The Mexican Victor Heredia, (heh-reh-DEE-ah)a twelve-year-old upper-class Mexican student. This handsome and aristocratic youth has been badly spoiled by a doting father. Victor displays outbursts of a violent temper, beating domestic servants when they displease him and, in one crucial instance, deliberately slamming the door of Branly's Citroën on the chauffeur's hand. When Branly tries to drive the car himself, he runs into a tree and is confined to bed as an involuntary guest of the French Victor Heredia. The young Mexican Victor Heredia is the catalyst of most of what happens in the novel.
The French Victor Heredia, a wealthy businessman with social pretensions who proves to be vulgar and sadistic, in striking contrast to the truly aristocratic Branly.
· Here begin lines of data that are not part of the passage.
Cu -3.621 8.771 12.105
Cu 0.692 8.783 12.119
Cu 2.921 10.08 12.145
Cu 0.785 11.323 12.125
Cu -1.409 2.51 12.19
Cu 2.909 2.513 12.18
Cu 7.259 2.5 12.184
Cu 0.7 3.743 12.167
Cu 5.071 3.78 12.19
Cu -3.612 6.263 12.156
Cu -1.486 7.546 12.198
Cu 7.23 7.546 12.151
Cu 5.063 8.734 12.156
Cu -5.794 10.089 12.216
Cu -1.502 9.98 12.257
O -0.661 11.323 13.273
O 10.103 2.531 13.505
O 2.202 3.863 13.533
O -0.664 6.198 13.48
O 7.933 6.188 13.492
O 2.167 8.772 13.49
O 5.625 10.094 13.5
O 6.184 3.194 13.724
O -4.769 9.038 13.694
O 2.851 0.352 14.05
Ru -3.279 9.964 14.363
H 5.535 5.769 14.627
H 5.876 7.512 14.61
H 0.703 0.474 14.83
H 8.252 1.071 14.804
H 4.611 2.366 14.798
H -2.776 5.245 14.75
H 12.108 1.054 14.862
H 6.098 1.456 14.851
C 5.701 2.474 14.87
C 9.817 2.535 14.906
C 2.419 4.151 14.917
C -0.738 5.887 14.875
C 7.613 6.272 14.879
C 2.111 8.596 14.908
C 5.772 10.241 14.912
H -0.308 4.889 15.019
H -0.026 8.814 15.023
H 9.857 0.387 15.092
H 9.128 3.36 15.116
H 3.498 4.248 15.082
H 1.967 5.126 15.137
C 6.143 6.561 15.078
H 2.126 7.518 15.117
H -2.568 6.938 15.245
C 12.794 0.3 15.258
C 9.197 1.225 15.331
C -2.168 5.93 15.348
H 8.219 7.071 15.319
H 3.021 9.024 15.343
H 6.493 9.495 15.262
H 0.854 10.309 15.272
H 10.749 2.732 15.449
H 7.883 5.324 15.356
H -0.125 6.609 15.426
H 4.804 10.032 15.382
C 0.873 9.238 15.477
O -2.294 9.281 15.533
H 2.299 2.108 15.569
H 0.762 2.978 15.627
C 1.838 3.071 15.795
H 5.897 6.622 16.143
C 6.077 3.162 16.163
H 5.642 4.159 16.238
H -0.216 0.427 16.342
H 7.161 3.252 16.257
H 8.997 1.217 16.406
H -2.241 5.635 16.398
H 0.813 9.083 16.557
H 2.004 3.308 16.849
H 5.715 2.567 17.007

A slab (C14Cu108H35O11Ru, net moment 1.6 μB), relaxed in r2SCAN+rVV10 with the first 54 atoms held:
169
Lattice="13.0813 0 0 -6.5407 11.3288 0 0 0 22.5" pbc="T T F"
Cu 2.907 0 6
Cu 7.267 0 6
Cu 11.628 0 6
Cu 0.727 1.259 6
Cu 5.087 1.259 6
Cu 9.448 1.259 6
Cu -1.454 2.518 6
Cu 2.907 2.518 6
Cu 7.267 2.518 6
Cu 0.727 3.776 6
Cu 5.087 3.776 6
Cu 9.448 3.776 6
Cu -1.454 5.035 6
Cu 2.907 5.035 6
Cu 7.267 5.035 6
Cu -3.634 6.294 6
Cu 0.727 6.294 6
Cu 5.087 6.294 6
Cu -1.454 7.553 6
Cu 2.907 7.553 6
Cu 7.267 7.553 6
Cu -3.634 8.811 6
Cu 0.727 8.811 6
Cu 5.087 8.811 6
Cu -5.814 10.07 6
Cu -1.453 10.07 6
Cu 2.907 10.07 6
Cu 1.454 0 8.056
Cu 5.814 0 8.056
Cu 10.174 0 8.056
Cu -0.727 1.259 8.056
Cu 3.634 1.259 8.056
Cu 7.994 1.259 8.056
Cu 1.454 2.518 8.056
Cu 5.814 2.518 8.056
Cu 10.174 2.518 8.056
Cu -0.727 3.776 8.056
Cu 3.634 3.776 8.056
Cu 7.994 3.776 8.056
Cu -2.907 5.035 8.056
Cu 1.454 5.035 8.056
Cu 5.814 5.035 8.056
Cu -0.727 6.294 8.056
Cu 3.634 6.294 8.056
Cu 7.994 6.294 8.056
Cu -2.907 7.553 8.056
Cu 1.454 7.553 8.056
Cu 5.814 7.553 8.056
Cu -5.087 8.811 8.056
Cu -0.727 8.811 8.056
Cu 3.634 8.811 8.056
Cu -2.907 10.07 8.056
Cu 1.454 10.07 8.056
Cu 5.814 10.07 8.056
Cu 6.536 1.248 10.086
Cu 10.903 1.25 10.105
Cu 2.187 1.26 10.09
Cu -0.028 2.53 10.119
Cu 4.342 2.498 10.135
Cu 8.688 2.497 10.11
Cu 2.166 3.76 10.088
Cu 6.531 3.762 10.115
Cu 10.887 3.769 10.103
Cu 0 5.024 10.097
Cu 4.356 4.995 10.098
Cu 8.713 5.011 10.108
Cu -2.205 6.28 10.114
Cu 2.177 6.282 10.107
Cu 6.54 6.28 10.072
Cu -0.014 7.541 10.106
Cu 8.714 7.541 10.095
Cu 4.357 7.564 10.099
Cu -2.183 8.788 10.142
Cu 2.166 8.803 10.081
Cu 6.546 8.798 10.13
Cu -0.025 10.043 10.114
Cu -4.377 10.074 10.119
Cu 4.351 10.058 10.103
Cu -2.182 11.304 10.094
Cu 2.188 11.316 10.126
Cu 6.54 11.298 10.098
Cu 11.608 0.042 12.118
Cu 2.883 0.086 12.114
Cu 9.42 1.219 12.147
Cu 0.699 1.265 12.058
Cu 5.064 1.267 12.131
Cu 9.41 3.792 12.11
Cu -1.476 4.982 12.112
Cu 7.211 4.987 12.112
Cu 2.945 5.055 12.122
Cu 0.788 6.27 12.117
Cu 5.062 6.276 12.054
Cu 2.936 7.51 12.131
Cu 7.223 7.54 12.128
Cu -3.631 8.77 12.119
Cu 0.687 8.785 12.124
Cu 2.925 10.078 12.148
Cu 0.794 11.321 12.126
Cu -1.406 2.51 12.186
Cu 2.906 2.513 12.187
Cu 7.262 2.497 12.186
Cu 0.699 3.744 12.168
Cu 5.068 3.779 12.188
Cu 9.463 6.263 12.156
Cu -1.489 7.55 12.19
Cu 5.065 8.735 12.155
Cu -5.778 10.079 12.226
Cu -1.506 9.98 12.276
O -0.647 11.327 13.271
O 10.118 2.547 13.5
O 2.198 3.871 13.532
O -0.673 6.216 13.476
O 7.908 6.207 13.484
O 2.165 8.764 13.487
O 5.664 10.087 13.495
O 6.18 3.193 13.718
O -4.695 9.042 13.792
O 2.979 0.457 14.037
Ru -3.255 10.034 14.349
H 5.5 5.767 14.606
H 5.836 7.511 14.594
H 0.751 0.438 14.843
H 12.171 1.057 14.843
H 6.086 1.457 14.848
H 4.613 2.389 14.817
H -2.801 5.325 14.768
H 8.277 1.143 14.859
C 5.705 2.481 14.874
C 9.868 2.578 14.908
C 2.386 4.161 14.919
C -0.773 6.005 14.888
C 7.576 6.276 14.87
C 2.143 8.543 14.901
C 5.779 10.241 14.911
H 9.878 0.434 15.118
H 9.198 3.418 15.123
H 3.463 4.245 15.109
H -0.333 5.027 15.114
H 1.94 5.141 15.125
C 6.104 6.559 15.062
H -2.623 7.054 15.141
H 2.036 7.464 15.072
H 0.05 9.016 15.129
C 12.831 0.289 15.256
H 7.843 5.322 15.337
C -2.214 6.06 15.326
H 8.177 7.07 15.322
H 3.117 8.839 15.307
H 6.469 9.478 15.284
C 9.237 1.285 15.363
H 10.816 2.767 15.425
H -0.187 6.777 15.397
H 4.794 10.064 15.357
H 1.123 10.378 15.381
C 1.016 9.306 15.546
O -2.208 9.436 15.549
H 2.237 2.123 15.579
H 0.702 3.002 15.581
C 1.772 3.089 15.785
H 5.852 6.618 16.125
C 6.111 3.164 16.159
H 7.198 3.243 16.233
H 5.688 4.166 16.242
H -0.195 0.423 16.34
H 9.062 1.29 16.443
H -2.307 5.845 16.393
H 0.99 9.118 16.623
H 1.905 3.332 16.842
H 5.759 2.572 17.009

The French Victor Heredia is old but has a youngish face, suggesting an immortal nature like that of a vampire. The young Mexican Victor Heredia, who frequently travels with his father, plays a game of looking in foreign telephone directories to see if anyone is listed with the same name as himself or his father. If he finds such persons, he telephones them and tries to strike up an acquaintance. In this manner, he drags his host, the Comte de Branly, into their strange encounter with the satanic French Victor Heredia, who takes advantage of the fact that the Comte is confined to bed under his roof to play cruel psychological tricks on him. In the meantime, an unwholesome relationship develops between the Mexican Victor Heredia and André Heredia.
André Heredia, the son of the French Victor Heredia, a boy about the same age as young Victor. Like his father, André is cruel and overbearing, the product of inferior breeding. At one point, Branly catches the French boy sodomizing the Mexican boy in the backseat of the wrecked Citroën. After this unnatural copulation, the two boys somehow merge into a single new supernatural individual, evidently symbolizing a merging of French and Latin American cultures. The Mexican Victor Heredia disappears for the rest of the story. The reader is left to wonder whether this truly occurred or is attributable to Branly's senility, the trauma of the auto accident, or his host's mistreatment.
Hugo Heredia, a Mexican archaeologist, father of the Mexican Victor Heredia. This dignified scholar's decision to visit France with his son leads to all the shocking events that occur. Hugo is absent throughout most of the story, leaving his son in the care of the Comte de Branly. When his son vanishes, however, having merged identities with André Heredia, the father reacts in a strange manner that makes the reader believe he was in enforced collusion with the French Victor Heredia and anticipated what was going to happen.